Photo by Matt Armendariz / Food Styling by Adam Pearson / Recipe from What’s Gaby Cooking

100 Comments

  1. 5 stars
    I made this for lunches. I used almond butter instead of peanut and it was delicious! I meal prep for the week so suggest not putting the dressing on all of it as it gets a bit soggy. I will leave separate and assemble each day. A nice change from green salads!

  2. 5 stars
    OMG, this was amazing!!!! I used cashew butter instead on peanut butter because we have a peanut allergy in the house and it was fabulous! I left out the onion and garlic because I can't handle them raw, but they were the only changes. My husband had 3 helpings...but who's counting:-)

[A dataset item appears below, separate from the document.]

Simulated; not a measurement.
{"material": "amorphous Zr₀.₆Hf₀.₄O₂ on GaN", "family": "amorphous insulators on GaN and silicon carbide", "design": {"channel": "GaN", "host": "Zr", "guest": "Hf", "share": 0.4, "nitrogen": 0}, "what": "one periodic stack of amorphous Zr₀.₆Hf₀.₄O₂ and GaN(0001), with two interfaces", "formula": "Ga120Hf14Zr21H18N120O79", "method": "Quenched from the melt with the learned potential PET-MAD, and partly relaxed in r²SCAN with the channel's inner planes held. The barriers use this stack's line-up, HSE06 edges for the channel, and dielectric-dependent PBE0 edges for the vibrating glass. The channel is two mirrored halves, whose backs are capped with hydrogen and face each other across a gap.", "check_against_measurements": {"summary": "Barriers for holes were compared with 18 photoemission values from three groups, mostly of simple oxides on GaN. A change of insulator within one group's values was 0.63 eV off, against 1.03 eV for predicting no change, but among the metal oxides alone it was hardly better than predicting no change. Barriers for electrons failed the same check (1.6 eV off, no better than no change), and oxynitrides, the interface's own dipole and the other properties are unchecked.", "properties": {"barrier for holes": {"bar": "missed, with an error in a change of 0.63 eV, where 0.5 was allowed and predicting no change gives 1.03", "least_change_taken_as_resolved": "0.65 eV"}}, "failed": {"barrier for electrons": "an error in a change of 1.63 eV, against a bar of 0.50 and 1.60 for predicting no change"}}, "known_limit": "Against 12 measured cases on GaN and SiC, ten of this method's conduction edges were within about 0.8 eV, as often high as low. MgO's was about 3 eV too low, and that of an oxide of Al and Ti 1.5 eV too high. So a change in the barrier for electrons between insulators was no better than predicting none.", "caveats": ["By our own rule, a cell is partly crystallised if its cations' strongest Bragg peak is over half a perfect crystal's. Glassy ones have 0.15 to 0.4 of it, and some lie between.", "The hybrid's gaps of these glasses can miss those of real films by about 2 eV either way. Silica's is 9.9 eV against a measured 8.9 (Afanas'ev and Stesmans, 2000), and MgO's barriers on GaN are 2.3 eV for holes and 0.1 for electrons, against a measured 1.2 and 2.8 (Supardan and colleagues, 2019)."], "against_photoemission": "This very pair wasn't compared. In the check's ZrO₂ on GaN, the insulator's conduction edge over the channel's valence edge is 0.32 eV below one group's measured value, and the barrier for holes is 0.75 eV above one group's measured value. This design may miss by another amount.", "quench_ps": 13.8, "partly_crystallised": false, "strongest_bragg_peak_of_the_cations": 0.299, "barriers_ev": {"electrons": 1.4, "holes": 1.077}, "r2scan_gap_at_one_k_point_ev": 2.336, "largest_force_left_ev_angstrom": 0.069, "structure_from_learned_potential": {"lattice_angstrom": [[9.567, 5.524, 0.0], [-9.567, 5.524, 0.0], [0.0, 0.0, 44.535]], "sites_fractional": [["Ga", 0.0011, 0.498, 0.6317], ["Ga", 0.1667, 0.8296, 0.6311], ["Ga", 0.0033, 0.9993, 0.6272], ["Ga", 0.1663, 0.3301, 0.63], ["Ga", 0.3324, 0.6648, 0.6299], ["Ga", 0.3332, 0.165, 0.6291], ["Ga", 0.4987, 0.4977, 0.6279], ["Ga", 0.6677, 0.8294, 0.629], ["Ga", 0.5009, 0.9993, 0.6306], ["Ga", 0.6642, 0.3297, 0.6316], ["Ga", 0.8325, 0.6619, 0.6306], ["Ga", 0.8314, 0.1633, 0.6304], ["N", 0.1655, 0.6639, 0.6157], ["N", 0.3326, 0.9968, 0.6161], ["N", 0.1685, 0.167, 0.6145], ["N", 0.3319, 0.4989, 0.6151], ["N", 0.5007, 0.8316, 0.6161], ["N", 0.5006, 0.3309, 0.6153], ["N", 0.6683, 0.6637, 0.615], ["N", 0.8337, 0.9986, 0.6154], ["N", 0.6664, 0.1651, 0.6161], ["N", 0.8326, 0.4939, 0.6166], ["N", 0.0003, 0.8296, 0.6158], ["N", 0.9975, 0.3302, 0.6165], ["Ga", 0.1662, 0.6661, 0.572], ["Ga", 0.3331, 0.9992, 0.5721], ["Ga", 0.1674, 0.1674, 0.5712], ["Ga", 0.333, 0.5001, 0.5716], ["Ga", 0.4999, 0.8332, 0.572], ["Ga", 0.5005, 0.3328, 0.5716], ["Ga", 0.6675, 0.6665, 0.5714], ["Ga", 0.8333, 0.0003, 0.5716], ["Ga", 0.6667, 0.1668, 0.5721], ["Ga", 0.8332, 0.4987, 0.5725], ["Ga", 0.0002, 0.8321, 0.5718], ["Ga", 0.9996, 0.3333, 0.5723], ["N", 0.0, 0.5, 0.5573], ["N", 0.1667, 0.8333, 0.5573], ["N", 0.0, 0.0, 0.5573], ["N", 0.1667, 0.3333, 0.5573], ["N", 0.3333, 0.6667, 0.5573], ["N", 0.3333, 0.1667, 0.5573], ["N", 0.5, 0.5, 0.5573], ["N", 0.6667, 0.8333, 0.5573], ["N", 0.5, 0.0, 0.5573], ["N", 0.6667, 0.3333, 0.5573], ["N", 0.8333, 0.6667, 0.5573], ["N", 0.8333, 0.1667, 0.5573], ["Ga", 0.0, 0.5, 0.5134], ["Ga", 0.1667, 0.8333, 0.5134], ["Ga", 0.0, 0.0, 0.5134], ["Ga", 0.1667, 0.3333, 0.5134], ["Ga", 0.3333, 0.6667, 0.5134], ["Ga", 0.3333, 0.1667, 0.5134], ["Ga", 0.5, 0.5, 0.5134], ["Ga", 0.6667, 0.8333, 0.5134], ["Ga", 0.5, 0.0, 0.5134], ["Ga", 0.6667, 0.3333, 0.5134], ["Ga", 0.8333, 0.6667, 0.5134], ["Ga", 0.8333, 0.1667, 0.5134], ["N", 0.1667, 0.6667, 0.499], ["N", 0.3333, 1.0, 0.499], ["N", 0.1667, 0.1667, 0.499], ["N", 0.3333, 0.5, 0.499], ["N", 0.5, 0.8333, 0.499], ["N", 0.5, 0.3333, 0.499], ["N", 0.6667, 0.6667, 0.499], ["N", 0.8333, 1.0, 0.499], ["N", 0.6667, 0.1667, 0.499], ["N", 0.8333, 0.5, 0.499], ["N", 0.0, 0.8333,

  3. Is this a salad that will get better in the fridge with the dressing on or should it be dressed as served?

  4. 5 stars
    I just made this for my family tonight and HUBBA HUBBA it was delicious!! I made a pork tenderloin instead of the chick but danggggg that slaw and sauce was SO GOOD! Hubs requested it to be placed on quarantine meal prep.

  5. 5 stars
    This was very tasty, unfortunately I couldn’t bring myself to eat the leftovers. The Veggies soaked up the peanut and vinegar sauce to where it wasn’t as fresh. Have friends over so it All gets eatEn fresh!

  6. Hello Gaby. May I recommend removing the white part of the bell peppers! It's bitter and takes two seconds to move. Apart from that, all good! Be safe.

  7. 5 stars
    This was fantastic! I edited the salad it a little bit. I used Napa cabbage, red cabbage, iceberg lettuce and cucumbers (family veggie preferences were taken into consideration). The dressing was also doctored: I added a touch of sesame oil and a healthy amount of gochujang (for spice).

    Next time, I'm going to add sesame seeds and crushed peanuts. Because there will definitely be a next time! Quick, easy, healthy and so seriously delicious - this is a winner.

  8. Hi Gaby!!! This salad looks delicious and I can’t wait to try it. Can you recommend something else to substitute for the peanut butter in the dressing. Don’t have an allergy to peanuts but I am sensitive to them. Thanks so much.